- _YOUR OBJECTIVE_
For the listing below, print exactly the lines from the line with "Ta-site vacancy, 24-atom" to the line with "Young's modulus E_H", both included, and nothing beyond them.
(Beginning of AVAILABLE DATA)
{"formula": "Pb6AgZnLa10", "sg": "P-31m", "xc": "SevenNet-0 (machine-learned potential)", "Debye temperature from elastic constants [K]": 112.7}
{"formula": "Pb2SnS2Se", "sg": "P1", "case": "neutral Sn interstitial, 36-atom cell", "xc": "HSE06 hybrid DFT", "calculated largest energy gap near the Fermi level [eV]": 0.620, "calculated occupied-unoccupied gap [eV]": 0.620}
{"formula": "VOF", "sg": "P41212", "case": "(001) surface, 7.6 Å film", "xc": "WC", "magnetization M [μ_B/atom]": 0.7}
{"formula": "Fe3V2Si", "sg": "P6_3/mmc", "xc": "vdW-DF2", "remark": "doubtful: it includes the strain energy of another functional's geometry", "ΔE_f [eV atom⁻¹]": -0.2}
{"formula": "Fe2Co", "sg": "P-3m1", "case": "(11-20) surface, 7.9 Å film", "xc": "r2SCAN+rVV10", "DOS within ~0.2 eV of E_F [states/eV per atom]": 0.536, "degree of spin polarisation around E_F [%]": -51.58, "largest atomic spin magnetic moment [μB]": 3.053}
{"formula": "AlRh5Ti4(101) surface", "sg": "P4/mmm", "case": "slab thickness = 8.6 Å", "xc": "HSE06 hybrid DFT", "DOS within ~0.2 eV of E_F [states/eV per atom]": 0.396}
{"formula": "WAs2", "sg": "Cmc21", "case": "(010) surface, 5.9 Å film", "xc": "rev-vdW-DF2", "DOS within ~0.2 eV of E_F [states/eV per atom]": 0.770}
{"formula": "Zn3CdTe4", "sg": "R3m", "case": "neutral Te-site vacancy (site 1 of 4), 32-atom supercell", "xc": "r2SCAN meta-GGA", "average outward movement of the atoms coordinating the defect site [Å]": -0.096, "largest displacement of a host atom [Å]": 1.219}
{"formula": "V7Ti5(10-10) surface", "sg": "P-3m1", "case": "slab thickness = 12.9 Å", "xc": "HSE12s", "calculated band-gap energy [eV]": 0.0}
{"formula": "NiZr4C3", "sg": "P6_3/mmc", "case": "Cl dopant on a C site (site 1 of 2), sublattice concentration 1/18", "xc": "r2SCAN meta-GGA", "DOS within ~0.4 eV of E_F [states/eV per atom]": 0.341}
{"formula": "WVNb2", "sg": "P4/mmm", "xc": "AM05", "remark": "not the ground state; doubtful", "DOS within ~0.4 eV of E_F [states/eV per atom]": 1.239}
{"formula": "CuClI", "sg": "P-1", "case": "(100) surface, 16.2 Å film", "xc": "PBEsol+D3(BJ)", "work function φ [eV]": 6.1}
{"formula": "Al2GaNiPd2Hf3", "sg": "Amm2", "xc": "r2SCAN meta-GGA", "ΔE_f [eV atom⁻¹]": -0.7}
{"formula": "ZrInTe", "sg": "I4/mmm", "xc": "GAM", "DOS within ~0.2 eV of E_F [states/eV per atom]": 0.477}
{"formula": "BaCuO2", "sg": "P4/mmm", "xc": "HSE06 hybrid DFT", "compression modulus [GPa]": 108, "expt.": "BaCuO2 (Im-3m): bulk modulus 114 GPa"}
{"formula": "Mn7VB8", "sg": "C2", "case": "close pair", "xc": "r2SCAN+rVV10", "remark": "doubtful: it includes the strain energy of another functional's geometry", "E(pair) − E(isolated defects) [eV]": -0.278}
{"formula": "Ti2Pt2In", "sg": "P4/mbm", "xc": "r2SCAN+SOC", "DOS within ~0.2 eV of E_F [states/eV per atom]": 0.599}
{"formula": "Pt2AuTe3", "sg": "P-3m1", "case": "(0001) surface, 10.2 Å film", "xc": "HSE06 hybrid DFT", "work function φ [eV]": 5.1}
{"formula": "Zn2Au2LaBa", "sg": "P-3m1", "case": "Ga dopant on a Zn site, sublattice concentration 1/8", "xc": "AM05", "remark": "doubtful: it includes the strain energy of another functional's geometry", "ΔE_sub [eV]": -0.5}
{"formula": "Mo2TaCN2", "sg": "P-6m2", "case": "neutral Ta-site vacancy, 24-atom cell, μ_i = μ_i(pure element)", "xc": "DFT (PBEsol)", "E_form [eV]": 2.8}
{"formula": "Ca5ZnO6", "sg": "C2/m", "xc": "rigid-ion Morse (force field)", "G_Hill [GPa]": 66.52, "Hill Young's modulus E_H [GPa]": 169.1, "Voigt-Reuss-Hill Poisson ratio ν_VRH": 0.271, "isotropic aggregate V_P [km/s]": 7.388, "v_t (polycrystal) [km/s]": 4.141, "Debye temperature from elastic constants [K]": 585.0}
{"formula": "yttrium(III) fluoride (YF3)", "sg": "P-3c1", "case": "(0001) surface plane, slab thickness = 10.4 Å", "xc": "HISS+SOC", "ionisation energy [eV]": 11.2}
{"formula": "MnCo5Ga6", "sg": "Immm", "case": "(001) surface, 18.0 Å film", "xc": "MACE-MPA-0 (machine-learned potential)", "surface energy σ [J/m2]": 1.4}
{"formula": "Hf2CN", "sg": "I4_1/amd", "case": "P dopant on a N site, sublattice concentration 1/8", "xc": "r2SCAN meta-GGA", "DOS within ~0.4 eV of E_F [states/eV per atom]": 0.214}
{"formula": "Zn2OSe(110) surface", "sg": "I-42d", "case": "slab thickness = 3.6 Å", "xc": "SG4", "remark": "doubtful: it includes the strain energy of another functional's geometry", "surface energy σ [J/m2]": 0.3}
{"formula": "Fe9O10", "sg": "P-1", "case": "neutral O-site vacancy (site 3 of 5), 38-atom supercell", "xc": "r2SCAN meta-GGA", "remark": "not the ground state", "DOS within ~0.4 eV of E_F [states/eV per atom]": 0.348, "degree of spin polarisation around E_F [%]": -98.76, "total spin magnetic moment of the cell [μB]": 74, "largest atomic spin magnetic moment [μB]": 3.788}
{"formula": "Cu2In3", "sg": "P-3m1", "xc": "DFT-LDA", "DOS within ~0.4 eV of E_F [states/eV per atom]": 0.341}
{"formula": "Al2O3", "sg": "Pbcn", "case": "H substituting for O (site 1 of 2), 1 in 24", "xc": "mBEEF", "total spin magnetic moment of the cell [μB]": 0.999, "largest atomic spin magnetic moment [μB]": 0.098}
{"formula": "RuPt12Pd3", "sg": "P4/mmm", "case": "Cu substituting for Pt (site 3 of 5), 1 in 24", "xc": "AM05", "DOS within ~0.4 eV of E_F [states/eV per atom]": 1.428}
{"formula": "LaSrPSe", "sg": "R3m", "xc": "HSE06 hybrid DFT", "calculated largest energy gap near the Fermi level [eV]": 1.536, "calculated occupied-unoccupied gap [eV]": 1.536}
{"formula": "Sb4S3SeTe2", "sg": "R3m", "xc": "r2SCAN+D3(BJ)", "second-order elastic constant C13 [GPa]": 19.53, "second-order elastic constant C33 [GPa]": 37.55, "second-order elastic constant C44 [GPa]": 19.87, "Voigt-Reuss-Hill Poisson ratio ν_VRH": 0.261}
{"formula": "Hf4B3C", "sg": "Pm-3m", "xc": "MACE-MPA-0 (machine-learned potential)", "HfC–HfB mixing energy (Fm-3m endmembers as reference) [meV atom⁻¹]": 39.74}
(End of AVAILABLE DATA)
(Beginning of AVAILABLE DATA)
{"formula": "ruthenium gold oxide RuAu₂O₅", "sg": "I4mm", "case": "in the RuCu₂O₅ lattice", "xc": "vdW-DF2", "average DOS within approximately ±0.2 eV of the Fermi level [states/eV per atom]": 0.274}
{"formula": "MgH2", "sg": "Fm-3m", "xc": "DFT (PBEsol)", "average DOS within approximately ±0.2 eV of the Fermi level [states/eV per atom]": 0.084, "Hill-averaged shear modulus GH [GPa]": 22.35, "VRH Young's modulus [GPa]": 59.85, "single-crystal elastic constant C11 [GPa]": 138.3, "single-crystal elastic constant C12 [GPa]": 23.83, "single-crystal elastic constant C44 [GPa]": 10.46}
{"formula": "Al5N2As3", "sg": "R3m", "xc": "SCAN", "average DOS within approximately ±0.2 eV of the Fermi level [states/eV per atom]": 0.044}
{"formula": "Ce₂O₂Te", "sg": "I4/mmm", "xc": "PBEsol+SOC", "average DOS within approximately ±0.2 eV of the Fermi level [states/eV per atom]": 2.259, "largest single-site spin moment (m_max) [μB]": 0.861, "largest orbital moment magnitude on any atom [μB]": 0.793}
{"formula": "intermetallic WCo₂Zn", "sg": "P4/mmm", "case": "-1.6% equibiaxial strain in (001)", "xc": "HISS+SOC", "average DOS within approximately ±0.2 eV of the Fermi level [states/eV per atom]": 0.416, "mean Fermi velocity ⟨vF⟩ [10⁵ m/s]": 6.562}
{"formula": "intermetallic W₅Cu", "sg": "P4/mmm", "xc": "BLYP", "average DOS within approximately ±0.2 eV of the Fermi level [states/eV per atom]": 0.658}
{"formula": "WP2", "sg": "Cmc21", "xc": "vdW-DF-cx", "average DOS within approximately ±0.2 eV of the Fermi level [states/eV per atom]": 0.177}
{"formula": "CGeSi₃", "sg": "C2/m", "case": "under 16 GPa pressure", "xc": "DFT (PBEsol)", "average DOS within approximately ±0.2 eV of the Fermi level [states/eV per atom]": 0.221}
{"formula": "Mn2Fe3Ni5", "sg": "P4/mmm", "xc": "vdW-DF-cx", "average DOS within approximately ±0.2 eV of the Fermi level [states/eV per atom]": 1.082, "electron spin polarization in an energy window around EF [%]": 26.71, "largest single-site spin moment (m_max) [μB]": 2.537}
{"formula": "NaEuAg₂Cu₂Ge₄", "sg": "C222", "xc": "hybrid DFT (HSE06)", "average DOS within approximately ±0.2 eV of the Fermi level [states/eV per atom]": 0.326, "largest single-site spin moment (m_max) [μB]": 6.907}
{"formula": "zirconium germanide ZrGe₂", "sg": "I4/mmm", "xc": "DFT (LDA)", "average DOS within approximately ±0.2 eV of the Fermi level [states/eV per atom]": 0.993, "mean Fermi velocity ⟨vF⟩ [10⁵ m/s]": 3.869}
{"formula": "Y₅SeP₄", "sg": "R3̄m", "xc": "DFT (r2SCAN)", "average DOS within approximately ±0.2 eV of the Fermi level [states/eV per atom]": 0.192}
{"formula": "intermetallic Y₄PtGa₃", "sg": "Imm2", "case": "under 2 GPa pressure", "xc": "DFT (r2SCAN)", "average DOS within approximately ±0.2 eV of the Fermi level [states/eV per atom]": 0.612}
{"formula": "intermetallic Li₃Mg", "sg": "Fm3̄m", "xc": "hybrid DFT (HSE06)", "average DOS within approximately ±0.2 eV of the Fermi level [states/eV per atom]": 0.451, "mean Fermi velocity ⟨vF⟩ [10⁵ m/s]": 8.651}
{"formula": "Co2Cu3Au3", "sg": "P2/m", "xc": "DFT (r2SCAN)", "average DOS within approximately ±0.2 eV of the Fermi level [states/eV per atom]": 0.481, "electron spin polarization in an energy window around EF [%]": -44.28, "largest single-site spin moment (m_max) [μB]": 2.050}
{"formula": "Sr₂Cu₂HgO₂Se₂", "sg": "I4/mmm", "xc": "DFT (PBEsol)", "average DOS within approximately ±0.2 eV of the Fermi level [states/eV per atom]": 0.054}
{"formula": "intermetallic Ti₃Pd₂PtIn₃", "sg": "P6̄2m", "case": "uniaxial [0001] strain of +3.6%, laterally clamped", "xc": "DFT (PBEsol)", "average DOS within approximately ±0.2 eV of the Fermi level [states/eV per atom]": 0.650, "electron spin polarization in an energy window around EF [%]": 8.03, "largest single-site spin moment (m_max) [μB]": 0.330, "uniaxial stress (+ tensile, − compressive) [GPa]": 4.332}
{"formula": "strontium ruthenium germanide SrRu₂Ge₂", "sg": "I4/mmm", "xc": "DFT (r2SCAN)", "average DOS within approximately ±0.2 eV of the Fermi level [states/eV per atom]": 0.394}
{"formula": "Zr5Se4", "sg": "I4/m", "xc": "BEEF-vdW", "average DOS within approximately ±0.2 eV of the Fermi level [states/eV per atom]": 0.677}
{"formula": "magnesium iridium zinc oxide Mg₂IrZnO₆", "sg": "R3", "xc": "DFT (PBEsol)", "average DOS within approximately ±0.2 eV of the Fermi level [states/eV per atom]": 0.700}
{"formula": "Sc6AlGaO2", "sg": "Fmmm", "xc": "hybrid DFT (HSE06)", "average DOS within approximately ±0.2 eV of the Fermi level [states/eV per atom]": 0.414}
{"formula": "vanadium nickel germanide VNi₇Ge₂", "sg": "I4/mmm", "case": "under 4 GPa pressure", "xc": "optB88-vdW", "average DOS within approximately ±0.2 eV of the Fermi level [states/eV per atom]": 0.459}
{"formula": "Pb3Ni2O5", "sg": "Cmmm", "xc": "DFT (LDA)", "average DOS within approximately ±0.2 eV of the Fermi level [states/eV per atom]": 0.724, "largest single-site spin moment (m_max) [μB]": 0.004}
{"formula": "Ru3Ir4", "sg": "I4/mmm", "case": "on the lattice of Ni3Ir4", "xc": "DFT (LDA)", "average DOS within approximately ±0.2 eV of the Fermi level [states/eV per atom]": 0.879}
(End of AVAILABLE DATA)
(Beginning of AVAILABLE DATA)
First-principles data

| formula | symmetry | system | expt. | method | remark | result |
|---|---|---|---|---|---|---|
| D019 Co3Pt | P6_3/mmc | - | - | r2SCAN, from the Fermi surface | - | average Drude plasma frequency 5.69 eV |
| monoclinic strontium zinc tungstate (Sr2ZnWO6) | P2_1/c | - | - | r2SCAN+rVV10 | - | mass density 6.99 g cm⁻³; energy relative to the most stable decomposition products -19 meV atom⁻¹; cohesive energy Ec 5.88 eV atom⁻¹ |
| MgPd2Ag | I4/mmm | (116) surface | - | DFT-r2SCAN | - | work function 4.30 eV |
(End of AVAILABLE DATA)
- _FINISHED TASK_
{"formula": "Mo2TaCN2", "sg": "P-6m2", "case": "neutral Ta-site vacancy, 24-atom cell, μ_i = μ_i(pure element)", "xc": "DFT (PBEsol)", "E_form [eV]": 2.8}
{"formula": "Ca5ZnO6", "sg": "C2/m", "xc": "rigid-ion Morse (force field)", "G_Hill [GPa]": 66.52, "Hill Young's modulus E_H [GPa]": 169.1, "Voigt-Reuss-Hill Poisson ratio ν_VRH": 0.271, "isotropic aggregate V_P [km/s]": 7.388, "v_t (polycrystal) [km/s]": 4.141, "Debye temperature from elastic constants [K]": 585.0}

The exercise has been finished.